MAN WHO KNEW TOO LITTLE, THE

PG
Reviews

Bill Murray fans may proceed without caution to the new spy-spoof presenting Their Boy as The Man Who Knew Too Little, but all others had best beware.

It is awfully late in the day to tie a satiric can to the James Bond line of work-indeed, Bond is a little hard-pressed to keep the ball in the air himself-so the Cold War turf Murray is forced to explore here is downright Arctic and arcane. But he blunders through nevertheless, without much assistance from director Jon Amiel, whose U.S. career (Sommersby, Copycat) is not nearly as notable as his one in British TV (The Singing Detective).

Robert Farrer has adapted his novel Watch That Man, with Howard Franklin, into a one-joke romp that strains when stretched to 92 minutes. The given requires the intrinsically bright Murray to dummy it up a bit as an Iowan who takes a break from Blockbuster video store clerking and shows up, on his birthday, on the London doorstep of his brother, Peter Gallagher. Alas, the banker brother and his wife are hosting an important business dinner, so they quickly ship Murray off to an interactive 'Theatre of Life,' in which professional actors steer him through some extravagantly staged scrapes.

Unfortunately, wires get crossed right at the outset, and things go mildly awry as authentic subversives get into the act. The body count subsequently accelerates, adding to the danger but not discernibly to the forced merriment.

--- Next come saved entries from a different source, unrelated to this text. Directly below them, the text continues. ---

Computed values

crystal & space group & system & theory & result \\
\hline
tantalum(III) nitride (TaN) & - & (11-20)-oriented slab, ~7 Å thick & r²SCAN & density of states within about 0.2 eV of the Fermi energy 0.496 states/eV per atom \\
tetragonal AlAs3In2 & I-4m2 & As-site Se (next to 2 Al and 2 In), 1/15 substitution & r²SCAN & a 4.227 angstrom; unit cell dimension c 17.98 angstrom; mean dopant-site bond length (CN = 4) 2.671 angstrom; relative variation of the volume per atom 1.236 % \\
trigonal CsI2Tl & P-3m1 & (10-10)-oriented surface, 9.0 Å thick & GGA-PBE & CBM depth below vacuum 2.5 eV \\
trigonal CGeSiTi & P3m1 & neutral Ge self-interstitial, 36-atom cell, chemical potentials of the pure elements & PET-MAD-S 1.6 (machine-learned potential) & ΔE_f 1.5 eV \\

From the get-go, it's Murray's show-and he swaggers through the situation with amusingly artificial bravado. Wasted in support is a sterling group of Brits who have been shanghaied from the London stage and put to ignoble service: Alfred Molina as a Russian hit-man, Richard Wilson and John Standing as crooked English diplomats, and Geraldine James as a sadistic torture diva. Gallagher suffices as the brother who is pulled into these shenanigans, and Joanne Whalley adds some sexiness to the proceedings as a call-girl cohort.

Ultimately, 'The Man Who Knew Too Little' will be the undiscerning movie patron.